### Directions for this task
List every calendar year that appears in the article on hydrogen calcination in alumina refining, in order of appearance.

### Selected extract
◆ ◆ ◆ ◆ ◆

Rio Tinto and ARENA to study hydrogen calcination to reduce carbon emissions in alumina refining
16 June 2021
Rio Tinto has partnered with the Australian Renewable Energy Agency (ARENA) to study whether hydrogen can replace natural gas in alumina refineries to reduce emissions.
Rio Tinto will conduct a $1.2-million feasibility study, equally funded with ARENA through a $580,000 grant, into using clean hydrogen to replace natural gas in the calcination stage of producing alumina at the Yarwun alumina refinery in Gladstone. Calcination is the final stage of the Bayer process for producing alumina from bauxite; alumina is then used for the production of aluminum metal through the Hall–Héroult electrochemical smelting process.
Yarwun alumina refinery
Calcination heats hydrated alumina (aluminum hydroxide) from the preceding precipitation stage at temperatures up to 1100 ˚C to form anhydrous alumina (aluminium oxide, Al2O3). Calcination is an energy-intensive process, for which the current predominant fuel is natural gas.
A fifth-generation (circa 2011) alumina calciner. Klett and Perander (2015)
In a 2017 open-access paper exploring the use of concentrated solar thermal (CST) radiation for alumina calcination, Davis et al. noted that the process heat requirements of modern industrial calciners and estimated resulting CO2 emissions (calculated from the combustion of methane) are approximately 3 GJ per tonne-alumina and 165 kg-CO2 per tonne-alumina product, respectively, with natural gas as the predominant fuel.
The Rio Tinto-ARENA study program includes work to be done at Rio Tinto’s Bundoora Technical Development Center in Melbourne, where Rio Tinto’s in-house development capability has now been extended to hydrogen.

◆ ◆ ◆ ◆ ◆

### The data

0.55, "CCSD(T) on a cluster": 0.56, "HSE06-D3(BJ)": 0.65, "rev-vdW-DF2": 0.57, "RPBE": 0.48, "ωB97M-V on a cluster": 0.58}, {"member": "MeOH", "note": "Its own record lists a doubt.", "r²SCAN+rVV10": 0.44, "CCSD(T) on a cluster": 0.41, "HSE06-D3(BJ)": 0.53, "rev-vdW-DF2": 0.42, "RPBE": 0.57, "ωB97M-V on a cluster": 0.47}, {"member": "NH₃", "note": "Its own record lists a doubt.", "r²SCAN+rVV10": 0.6, "HSE06-D3(BJ)": 0.63, "rev-vdW-DF2": 0.58, "RPBE": 0.58, "ωB97M-V on a cluster": 0.59}], "agreement": {"margin": 0.03, "all methods but CCSD(T) on a cluster and RPBE and ωB97M-V on a cluster": {"on_each_member's_sign": {"agree": 4, "disagree": 0}, "on_each_pair's_order": {"agree": 5, "disagree": 0, "too_close_to_tell": 1}}, "all methods": {"on_each_member's_sign": {"agree": 4, "disagree": 0}, "on_each_pair's_order": {"agree": 2, "disagree": 1, "too_close_to_tell": 3}}, "HSE06-D3(BJ) against r²SCAN+rVV10": {"on_each_member's_sign": {"agree": 4, "disagree": 0}, "on_each_pair's_order": {"agree": 5, "disagree": 0, "too_close_to_tell": 1}, "mean_difference": 0.0875, "mean_absolute_difference_as_percent_of_the_mean_size": 17.9, "mean_absolute_difference_in_changes_between_members_as_percent_of_their_mean_size": 37.3}, "rev-vdW-DF2 against r²SCAN+rVV10": {"on_each_member's_sign": {"agree": 4, "disagree": 0}, "on_each_pair's_order": {"agree": 5, "disagree": 0, "too_close_to_tell": 1}, "mean_difference": 0.0, "mean_absolute_difference_as_percent_of_the_mean_size": 4.1, "mean_absolute_difference_in_changes_between_members_as_percent_of_their_mean_size": 19.3}, "RPBE against r²SCAN+rVV10": {"on_each_member's_sign": {"agree": 4, "disagree": 0}, "on_each_pair's_order": {"agree": 4, "disagree": 1, "too_close_to_tell": 1}, "mean_difference": -0.03, "mean_absolute_difference_as_percent_of_the_mean_size": 19.5, "mean_absolute_difference_in_changes_between_members_as_percent_of_their_mean_size": 110.8}, "ωB97M-V on a cluster against r²SCAN+rVV10": {"on_each_member's_sign": {"agree": 4, "disagree": 0}, "on_each_pair's_order": {"agree": 5, "disagree": 0, "too_close_to_tell": 1}, "mean_difference": 0.0225, "mean_absolute_difference_as_percent_of_the_mean_size": 5.6, "mean_absolute_difference_in_changes_between_members_as_percent_of_their_mean_size": 18.1}, "CCSD(T) on a cluster against r²SCAN+rVV10": {"on_each_member's_sign": {"agree": 3, "disagree": 0}, "on_each_pair's_order": {"agree": 2, "disagree": 0, "too_close_to_tell": 1}, "mean_difference": 0.02, "mean_absolute_difference_as_percent_of_the_mean_size": 8.9, "mean_absolute_difference_in_changes_between_members_as_percent_of_their_mean_size": 57.9}}}]}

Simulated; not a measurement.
{"formula": "SiO2", "space_group": "C2/c", "property": "point defect", "of": {"defect": "interstitial O"}, "method": {"name": "HSE06 supercell at one k-point, with the atoms held where r²SCAN left them after a search in PBEsol, and corrected for its size", "program": "VASP 6.6.1, with our DFT code for the band gap and the permittivities, and pydefect 0.10.1 for the correction", "known_error": "This sort of defect wasn't checked systematically, but donors' levels deeper than 0.1 eV were 0.3 eV from measured ones on average, and anion vacancies' 0.5 eV."}, "notes": ["Charges from +2 to −2 were calculated, in a supercell of 72 atoms whose images lie 9.7 Å apart. There, at one mean-value k-point, away from Γ, VASP relaxed 19 defect structures with PBEsol, and then, with r²SCAN, the best at each charge that the defect held. A relaxation stops, often at its first step in the second functional, once it is predicted to gain under 4 meV more in the first or 8 meV in the second, and that gain is counted. One that runs out of steps may have up to 50 meV left. The size correction (after Kumagai and Oba) uses a static permittivity of 4.2 to 4.6 by axis.", "Each charge's spin was chosen at a k-point that splits degenerate levels, and in PBEsol unless another came close there, so a higher one may be the true one. Only its likeliest places were calculated, so a lower one may have been missed. Only the nearest neighbours are listed, so longer bonds may be left out.", "The remaining notes are on the crystal's structure and ground state.", "The gap in r²SCAN is typically 20 to 30% too narrow, by our tests."], "caution": "Some of these results are doubtful; see the notes after them.", "values": {"host_band_gap_eV": 7.77, "stable_charges": [1, 0, -1, -2], "transition_levels": [{"charges": "+1/0", "above_valence_band_eV": 0.94, "below_conduction_band_eV": 6.83}, {"charges": "0/-1", "above_valence_band_eV": 3.93, "below_conduction_band_eV": 3.85}, {"charges": "-1/-2", "above_valence_band_eV": 4.6, "below_conduction_band_eV": 3.17}]}, "structure": {"cell": {"a": 13.786, "b": 4.867, "c": 8.708, "beta": 128.84}, "sites": [["Si", "4e", 0, 0.0317, 0.25], ["Si", "8f", 0.1666, 0.2518, 0.1533], ["O", "8f", 0.0638, 0.2249, 0.1853], ["O", "8f", 0.1059, 0.1607, 0.9315], ["O", "8f", 0.2121, 0.4331, 0.6867]], "relaxed_in": "r²SCAN", "starting_structure": "a measured one from the Crystallography Open Database"}, "ground_state": {"method": "r²SCAN", "program": "our DFT code", "energy_above_hull_meV_per_atom": 0, "magnetic_order": "none"}, "notes_on_the_results": {"notes": ["VASP then ran HSE06 on five of the defect's structures and on the perfect cell, with the atoms held. Those are the states that were stable in r²SCAN or might become so, and the hybrid hasn't tested any other charge. The valence-band top is the perfect cell's highest level, moved by r²SCAN's step from its k-point to the true top, and the gap of 7.8 eV is HSE06's by our DFT code.", "As the Fermi level rises through the gap, the defect's charge goes from +1 to 0, then −1, then −2. (+1/0) lies 0.94 eV above the valence-band top and 6.83 eV below the conduction-band bottom. (0/−1) lies 3.93 eV above the valence-band top and 3.85 eV below the conduction-band bottom. (−1/−2) lies 4.60 eV above the valence-band top and 3.17 eV below the conduction-band bottom.", "Counting from the valence-band top, the study from r²SCAN's energies, in the same gap, has (+1/0) at 1.02 eV; (0/−1) at 3.80 eV; (−1/−2) at 4.74 eV.", "At a charge of −2, it has 3 Si at 1.78 to 1.88 Å, and 2 O atoms have moved 0.5 to 0.7 Å away from it. At a charge of −1, with one unpaired electron and 94% of the atoms' spin on two O, it has 2 Si at 1.72 to 1.84 Å and 1 O at 1.98 Å, and one O atom has moved 1.0 Å away from it. At a charge of 0, it has 1 O at 1.51 Å and 1 Si at 1.66 Å, and one O atom has moved 0.8 Å away from it. At a charge of +1, with one unpaired electron and 92% of the atoms' spin on two O, it has 1 O at 1.35 Å, and one O atom has moved 0.7 Å away from it.", "At a charge of +1, HSE06 leaves a force of 1.7 eV/Å, net of any in the perfect cell, on an atom, so that state might gain up to some tenths of an eV by relaxing.", "HSE06 often makes so wide a gap too narrow, by a few tenths of an eV or, in the widest, by over 2 eV, so levels may lie further from one edge or both than is given, and one just inside the true gap may be missed.", "Another form of this crystal is 2 meV per atom lower, so this one may be unstable to a distortion that this supercell can't hold."]}, "run_times": {"this_property": ["Our DFT code, r²SCAN single point (18 atoms, 45 k-points): 8 s on 4 vCPUs (AMD EPYC).", "Our DFT code, HSE06 single point with band energies (18 atoms, 30 k-points, bands at 1 k-point): 49 s on 16 vCPUs (AMD EPYC).", "Our DFT code, r²SCAN single point with band energies (18 atoms, 108 k-points, bands at 4 k-points): 11 s on 4 vCPUs (AMD EPYC).", "Our DFT code, r²SCAN DFPT Γ-point phonons, permittivity and Born charges with their ground state (18 atoms, 45 k-points, further k-points of its own for the field's response): 22 s on 16 vCPUs (AMD EPYC).", "pydefect, finite-size charge corrections, 21 runs: 2 to 4 s each on 4 vCPUs, summing to 53 s.", "Its runs, timed or not, include those on the perfect crystal, and the semilocal search for the defect's structures."]}}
orbitals, in the like double-zeta basis, with real orbitals and the symmetry C2v. It moved one electron at a time, tried the neighbouring distances' configurations and orbitals, and tried opposite spins on the two atoms. The other methods ranked up to twelve of its configurations within 2 eV of its lowest, in that basis. Its own lowest few and each of theirs were then run in the triple-zeta basis, where each method gives its lowest. They all start from r²SCAN's orbitals, so they can miss a state that it puts higher or lacks, as where Hartree–Fock would part the two spins further, or slide into another of the same symmetry. For each free atom, up to eight within 2 eV were run in every method. A d-block atom was also run from every high-spin filling of its s and d orbitals, and of their hybrids. Under about 100 eV, Hartree–Fock then made a like search of its own for the pair, and gives the lower of its two results. MP2 and CCSD(T) weren't run on that search's states.", "correlated_methods": "CCSD(T) is unrestricted MP2 in the triple-zeta basis, plus the difference between CCSD(T) and MP2 in the double-zeta one, without its highest empty orbitals. For the pair it's the lowest over the configurations that are lowest in r²SCAN, ωB97M-V or MP2. A run with an amplitude over 0.6 has broken down, and isn't counted, for the pair or for an atom. CCSD(T) also needs the same Hartree–Fock determinant in both bases. So under 100 eV it isn't given where a jump in the difference between their MP2 correlation energies suggests otherwise, as at about 0.2% of points. MP2 and CCSD(T) correlate the outer 26 of the 56 electrons, and are given only at distances where a gap still lies between those and the rest. In MP2 tests of four heavy pairs that freeze shallow shells, that raised the repulsion by up to 4% at 20 to 110 eV, and by up to 16% at a few eV.", "formulas": "ZBL, Kr–C and Molière aren't calculations of this pair. They're the general screened Coulomb formulas that simulators of sputtering and implantation use, with the last two on Firsov's screening length, as in SDTrimSP's manual (Mutzke et al., report IPP 2019-02).", "numerical_checks": "A sample of 87 pairs was searched again, about twice as widely. Atoms with open d shells are the hardest to search, and there is one such atom in 38 of those pairs, and two in 13. Of the sample's 1810 distances, the second search was over 0.05 eV lower at 5 (at worst by 0.08 eV, for Mg–La at 2.2 Å, or 4% of its energy of 2.11 eV), and the first at 4 (at worst by 0.12 eV, for Br–Zr at 2 Å, or 7.1% of its energy of -1.67 eV). At 24 test geometries of 12 pairs, a much finer grid, exact integrals on the same density, and dropping fewer nearly dependent functions each moved r²SCAN's repulsion by at most 0.004 eV, and at most 0.7%.", "lab_check": "This sort of pair hasn't been checked against measurements, which we have only for pairs of noble gases. Pairs of noble gases missed our check against 26 curves of 14 pairs, which were fitted to the scattering of fast beams between 1954 and 1974, and mostly come from one review (Leonas, Sov. Phys. Usp. 15, 266 (1973)). At the middles of those curves, from 0.4 to 78 eV, r²SCAN's closest approach is off by a mean 5.4% (the mark was 5%, the signed mean is +3.7% and the worst 13%), CCSD(T)'s by 5.4% and the ZBL formula's by 9.7%. In its changes between pairs, of a mean 0.61 Å, r²SCAN is off by 21% (the mark was a third), with the right sign in 219 of the 222 over 0.1 Å.", "doubts": [], "free_atoms_in_r²SCAN": {"O": {"spin": 2, "highest_filled_level_eV": -7.9}, "Cd": {"spin": 0, "highest_filled_level_eV": -5.84}}, "energies_eV": [{"distance_Å": 0.2, "r²SCAN": 7259.6, "LDA": 7247.5, "PBE0": 7258.7, "ωB97M-V": 7261.0, "Hartree–Fock": 7270.7, "MP2": 7265.9, "CCSD(T)": 7266.5, "ZBL": 7195.4, "Kr–C": 7077.6, "Molière": 6858.4}, {"distance_Å": 0.25, "r²SCAN": 4495.0, "LDA": 4484.9, "PBE0": 4494.1, "ωB97M-V": 4495.9, "Hartree–Fock": 4503.5, "MP2": 4498.6, "CCSD(T)": 4499.4, "ZBL": 4474.2, "Kr–C": 4435.6, "Molière": 4380.7}, {"distance_Å": 0.3, "r²SCAN": 2934.4, "LDA": 2925.6, "PBE0": 2933.7, "ωB97M-V": 2935.2, "Hartree–Fock": 2941.0, "MP2": 2936.7, "CCSD(T)": 2937.4, "ZBL": 2942.1, "Kr–C": 2941.0, "Molière": 2987.0}, {"distance_Å": 0.35, "r²SCAN": 2016.6, "LDA": 2008.6, "PBE0": 2016.1, "ωB97M-V": 2017.4, "Hartree–Fock": 2022.3, "MP2": 2018.6, "CCSD(T)": 2019.0, "ZBL": 2016.3, "Kr–C": 2029.2, "Molière": 2132.3}, {"distance_Å": 0.4, "r²SCAN": 1445.8, "LDA": 1438.8, "PBE0": 1445.3, "ωB97M-V": 1446.6, "Hartree–Fock": 1450.3, "MP2": 1447.7, "CCSD(T)": 1447.9, "ZBL": 1427.2, "Kr–C": 1442.8, "Molière": 1573.1}, {"distance_Å": 0.45,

◆ ◆ ◆ ◆ ◆

### Solution for this task
2021, 2011, 2015, 2017